* [TASK DETAILS]
For the entries below, the result should be an exact transcription of the lines from the one with "First-principles data" up to and including the one with "gap 0.00 eV |", and only those.

____ EXTRACTED RECORDS

With HSE06 hybrid DFT, we obtain for the (100) surface plane of TiCoPtGa [I-4m2] (9.6 Å film) (remark: doubtful: it includes the strain energy of another functional's geometry) a specific surface energy of 2.53 J m-2.
Calculations on the (100) surface plane of VPd2NiGe2 [P2_1/m] (18.6 Å film) with optPBE-vdW (remark: doubtful: it includes the strain energy of another functional's geometry) yield a specific surface energy of 0.96 J m-2.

Within PBE+D3, a KC(100) slab (space group #71) (4.7 Å thick film) (remark: doubtful: it includes the strain energy of another functional's geometry) is found to have a surface energy γ of 0.4 J/m2. A nanosheet of CdCl2 (space group #166) (2-layer stack) was studied in r2SCAN+D3(BJ) (remark: doubtful), where its orientationally averaged effective hole mass (harmonic average) equals 1.155 m0.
According to r2SCAN, Ag2NbO6Ta (R3, no. 146) has a total (electronic + ionic) dielectric constant of 84.0. As measured, AgTa0.5Nb0.5O3 (alloy, Pbcm) has a static permittivity of 410 (295 K, microwave dielectric measurement). According to HSE06, GaLa3O6 (Cmc2_1, no. 36) has a total (electronic + ionic) dielectric constant of 17.2. At the r2SCAN level, CsZnNbTe4 (I-4) shows a total (electronic + ionic) dielectric constant of 9.9. At the r2SCAN+rVV10 level, B23Bi8GaS48 (P1, no. 1) shows a total (electronic + ionic) dielectric constant of 8.5. At the HSE06 level, BiB2O4F (P32) shows a total (electronic + ionic) dielectric constant of 13.3. According to r2SCAN, hexagonal sodium phosphide has a total (electronic + ionic) dielectric constant of 12.4. According to r2SCAN, BiF6Xe2Y (Fm-3m, no. 225) has a total (electronic + ionic) dielectric constant of 15.3. According to r2SCAN, NaMgCoH6 (F-43m) has a total (electronic + ionic) dielectric constant of 8.9. According to r2SCAN, ScBrF2 (P4/mmm) has a total (electronic + ionic) dielectric constant of 13.6. At the PBEsol level, Ba5O4(O2) (Cm) shows a total (electronic + ionic) dielectric constant of 31.1. According to r2SCAN, InO(OH) (Pmn21) has a total (electronic + ionic) dielectric constant of 10.3. At the r2SCAN level, disodium tellurite (Cc, no. 9) shows a total (electronic + ionic) dielectric constant of 7.9. According to r2SCAN, Be2Br6Sr (C2/m, no. 12) has a total (electronic + ionic) dielectric constant of 7.2. According to r2SCAN+D4, NbO5Ta (Cc, no. 9) has a total (electronic + ionic) dielectric constant of 33.4. At the r2SCAN+rVV10 level, BrIPdTe (P-1, no. 2) shows a total (electronic + ionic) dielectric constant of 26.9. According to r2SCAN+rVV10, F5K5O6Ti3 (P2_1, no. 4) has a total (electronic + ionic) dielectric constant of 29.6. According to r2SCAN, caesium lithium tungstate (Cc, no. 9) has a total (electronic + ionic) dielectric constant of 5.5. According to r2SCAN+rVV10, sodium hexafluoroarsenate (Pn-3, no. 201) has a total (electronic + ionic) dielectric constant of 3.3. At the r2SCAN level, H3O9P3Sc2 (P6_3/m, no. 176) shows a total (electronic + ionic) dielectric constant of 5.8. According to r2SCAN+rVV10, Ag2GaBSe4 (I-4) has a total (electronic + ionic) dielectric constant of 10.6. At the r2SCAN level, famatinite-type InGa3P4 (I-42m) shows a total (electronic + ionic) dielectric constant of 11.9. At the r2SCAN+rVV10 level, BaGeP2Se6 (P2_1, no. 4) shows a total (electronic + ionic) dielectric constant of 12.0. At the r2SCAN+rVV10 level, beryllium metaphosphate (Cc, no. 9) shows a total (electronic + ionic) dielectric constant of 3.7. According to r2SCAN, CaLaNSe (R3m, no. 160) has a total (electronic + ionic) dielectric constant of 23.0.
Calculated properties

PBE+D3(BJ) predicts that wurtzite SZn (space group P63mc, hexagonal) has a volume per atom of 20 A^3/atom. In the lab, SZn (P63mc) shows a volume of 19.81 Å³/atom (diffraction).
PBEsol gives Be4CdS3Se2 (space group R3m, rhombohedral) a volume per atom of 17 A^3/atom.
PBE gives Fe4MnV (space group P-6m2, hexagonal) (remark: doubtful) a volume per atom of 12 A^3/atom.
CHGNet 0.3.0 (machine-learned potential) predicts that Se4TiZr (space group P4/nbm, tetragonal) has a volume per atom of 24 A^3/atom. As measured, Se4TiZr (P2/m) has a volume of 23.13 Å³/atom (diffraction).
MEAM (force field) gives fcc Pd a volume per atom of 15 A^3/atom. Experimentally, Pd (Fm-3m) has a volume of 14.75 Å³/atom (diffraction).
GFN1-xTB (tight binding) gives HfN4TiV2 (space group P2/m, monoclinic) (remark: doubtful: it relaxed to a cell whose proportions differ from the given one's by over 8%) a volume per atom of 9 A^3/atom.
PBE predicts that InLiMn2Te4 (space group I-42m, tetragonal) has a volume per atom of 32 A^3/atom.
r2SCAN gives Cd2HgTe3 (space group I-4m2, tetragonal) ((001) plane strained biaxially by -0.8%) a volume per atom of 35 A^3/atom.
PBE gives Cd4S3Se (space group Pm, monoclinic) a volume per atom of 27 A^3/atom.
SevenNet-0 (machine-learned potential) predicts that Zn2GaAl3O8 (space group Cm) (+2.4% biaxial strain in the (100) plane) has a volume per atom of 11 A^3/atom.
LDA predicts that InNaO (space group P4/mmm, tetragonal) has a volume per atom of 16 A^3/atom.
rVV10 predicts that Mo2SeTe3 (space group P3m1, trigonal) (uniaxially strained by +2% along [0001]) has a volume per atom of 26 A^3/atom.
Computed values

Within DFT (r2SCAN), orthorhombic intermetallic TaNb14Pd (Cmmm) is found to have a nearest neighbours (Nb–Nb) of 2.79 Å, a nearest neighbours (Ta–Nb) of 2.80 Å and a nearest neighbours (Nb–Pd) of 2.83 Å.
Within r2SCAN+rVV10, monoclinic Br7FTl3 (Cm) is found to have a magnetic moment of 0.1 μB per atom.
Within DFT (r2SCAN), monoclinic La8CuSi2 (lanthanum copper silicide) (C2/m) is found to have a shear modulus of 17.1 GPa, a Young's modulus of 44.4 GPa, a Poisson ratio of 0.30, a density of 6.20 g/cm³, a hydrostatic bulk modulus of 34.7 GPa and a universal anisotropy index of 1.1.
rhombohedral intermetallic Mg2Au4ZnAl (R-3m) was studied in DFT (r2SCAN), where its computed band gap with spin-orbit coupling equals 0.00 eV.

Crystal, Symmetry, Functional, Remark, Mean electron effective mass [m_e]
In3Al2P5, Imm2, LDA, -, 0.11
PtTeClF, P-1, r²SCAN+rVV10, -, 0.64
tetragonal lutetium tantalate, No. 88, r²SCAN, doubtful: two programs disagree under PBEsol, 2.02
monoclinic InGa3Al2P6, No. 8, HISS+SOC, -, 0.35
rhombohedral Li2TlAsBr6, No. 148, r²SCAN, -, 0.66
triclinic AgInGeTeS3, No. 1, GGA-PBEsol, -, 0.19
orthorhombic ordered Mg0.4Zn0.6O, No. 44, HSE, -, 0.30
Ga5PAs4, I-4m2, r²SCAN, -, 0.07
InAl5P4As2, P3m1, rMS-RPBEl, -, 0.34
Na2Ge2O5, C2/m, r²SCAN, -, 0.35
orthorhombic Sc3InYN5, No. 44, r²SCAN, -, 0.34
monoclinic ordered Rb2PdSe0.5S1.5, No. 8, GGA-PBEsol, doubtful, 0.71
cubic Na3ScO3, No. 221, GGA-PBEsol, -, 0.40
tetragonal Rb2ZnCl2Br2, No. 139, SCAN+rVV10, -, 0.48
RbCsIn2Se4, P-6m2, r²SCAN, -, 0.18
Cs3Au2Cl2Br3, I4/mmm, HSE, -, 0.36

Calculated properties

Task: estimate the r²SCAN result for LiFe2Al in I4/mmm.
Answer: compression modulus 103 GPa

Task: estimate the r2SCAN+U+rVV10 result for FeWCl$_6$ in Cm, #8.
Answer: ΔE$_f$ -1.0 eV per atom

Q: What does r²SCAN give for ZnTiN$_2$ in Pmc2$_1$, #26?
A: The compression modulus is 172 GPa.

Q: What does r²SCAN give for Nb$_6$Mn$_6$BeSi$_3$As$_2$ in P321, #150?
A: The maximum on-site magnetic moment is 3.10 μB, the volume magnetization μ$_{0M}$ is 0.00 T, the abs((N_↑ − N_↓)/(N_↑ + N_↓)) at E$_F$ is 0.00 % and the energy of the lowest non-ferromagnetic order relative to the ferromagnetic state is -59 meV per magnetic atom.

Q: What does GGA-PBEsol give for a (20-1)-oriented surface of Fe$_7$Co$_3$Al$_{10}$ in P2/m, #10?
A: The surface energy is 2.4 J/m^2.

Q: What does r2SCAN+U give for CuScO$_3$ in R3c, #161?
A: The ΔE$_f$ is -2.2 eV per atom.

Task: estimate the r²SCAN result for Nd5Co7BH9 in P4/nmm.
Answer: volume per atom 13 Å³ per atom

Q: What does r²SCAN give for Rb$_3$Y$_2$(AsO$_4$)$_3$ in C2/c, #15?
A: The net magnetic moment μ is 0.0 μ_B/atom.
First-principles data

| compound | space group | system | functional | remark | result |
|---|---|---|---|---|---|
| orthorhombic Sr2ZnBiAs | Cmc21, No. 36 | - | EV93 | doubtful: the gap is so narrow that the bands may be inverted | mean electron mass 0.55 electron masses |
| CrB | Cmcm | +2.4% shear strain between [100] and [010] | r2SCAN | - | mean distance to the nearest neighbour 1.954 Å; shortest distance from Cr to its first shell of neighbours 2.139 Å; longest distance from Cr to its first shell of neighbours 2.258 Å |
| Mo2CuGa | Pmmm | on the lattice of V2CuGa | HSE06 | - | computed band gap 0.00 eV |
| trigonal BaPtSeO6 | P312, No. 149 | - | PBEsol | - | volume 14.3 Å³ per atom |
| monoclinic Ti2MoGa2 | C2/m, No. 12 | - | HSEsol | - | density of states within about 0.2 eV of the Fermi level 0.427 states/eV per atom |
| tetragonal Rb2NbO3F | I4mm, No. 107 | - | PBEsol | without LO-TO splitting | top optical phonon 781 cm⁻¹ |
| monoclinic Fr2Na3Cl5 | C2/m, No. 12 | - | PBEsol | - | volume 30.3 Å³ per atom |
| tetragonal CrMn2Ni | P4/mmm, No. 123 | ε_[100] = +1.5%, uniaxial | LDA | doubtful | net moment 1.14 μB per atom |
| TiCu3 | Pm-3m | - | TPSS | - | density of states within about 0.2 eV of the Fermi level 1.387 states/eV per atom; mean Fermi velocity 2.377 10⁵ m/s; spin polarisation near the Fermi level 31.26 %; largest spin moment on one atom 0.677 μB |
| rhombohedral VFeO3 | R3, No. 146 | - | PBEsol | - | longitudinal speed of sound in a polycrystal 6.821 km/s; transverse speed of sound in a polycrystal 3.218 km/s; elastic Debye temperature 509.3 K |
| rhombohedral AuGeP | R3m, No. 160 | - | PBEsol | - | energy of formation -0.06 eV per atom |
| tetragonal Na2Ag2Cl3Br | P4/mmm, No. 123 | - | WC | - | mean electron mass 0.28 electron masses |
| cubic KNaSe | F-43m, No. 216 | - | LDA | - | shear modulus (Hill average) 8.80 GPa; Young's modulus (Hill average) 23.49 GPa; highest zone-centre vibration of the computed cell 190.1 cm⁻¹; Poisson's ratio (Hill average) 0.335; longitudinal speed of sound in a polycrystal 3.680 km/s; transverse speed of sound in a polycrystal 1.835 km/s |
| cubic double perovskite Ba2LuBiO6 | - | - | BLYP+D3 | - | energy of formation -2.66 eV per atom |
| trigonal InAuNiSn | P3m1, No. 156 | - | WC | - | density of states within about 0.2 eV of the Fermi level 0.518 states/eV per atom; mean Fermi velocity 7.388 10⁵ m/s |
| In2GeSTe2 | P3m1 | - | LDA | - | lowest optical phonon at the zone centre (negative if imaginary) 60.89 cm⁻¹ |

________

* [THE ANSWER]
First-principles data

| compound | space group | system | functional | remark | result |
|---|---|---|---|---|---|
| orthorhombic Sr2ZnBiAs | Cmc21, No. 36 | - | EV93 | doubtful: the gap is so narrow that the bands may be inverted | mean electron mass 0.55 electron masses |
| CrB | Cmcm | +2.4% shear strain between [100] and [010] | r2SCAN | - | mean distance to the nearest neighbour 1.954 Å; shortest distance from Cr to its first shell of neighbours 2.139 Å; longest distance from Cr to its first shell of neighbours 2.258 Å |
| Mo2CuGa | Pmmm | on the lattice of V2CuGa | HSE06 | - | computed band gap 0.00 eV |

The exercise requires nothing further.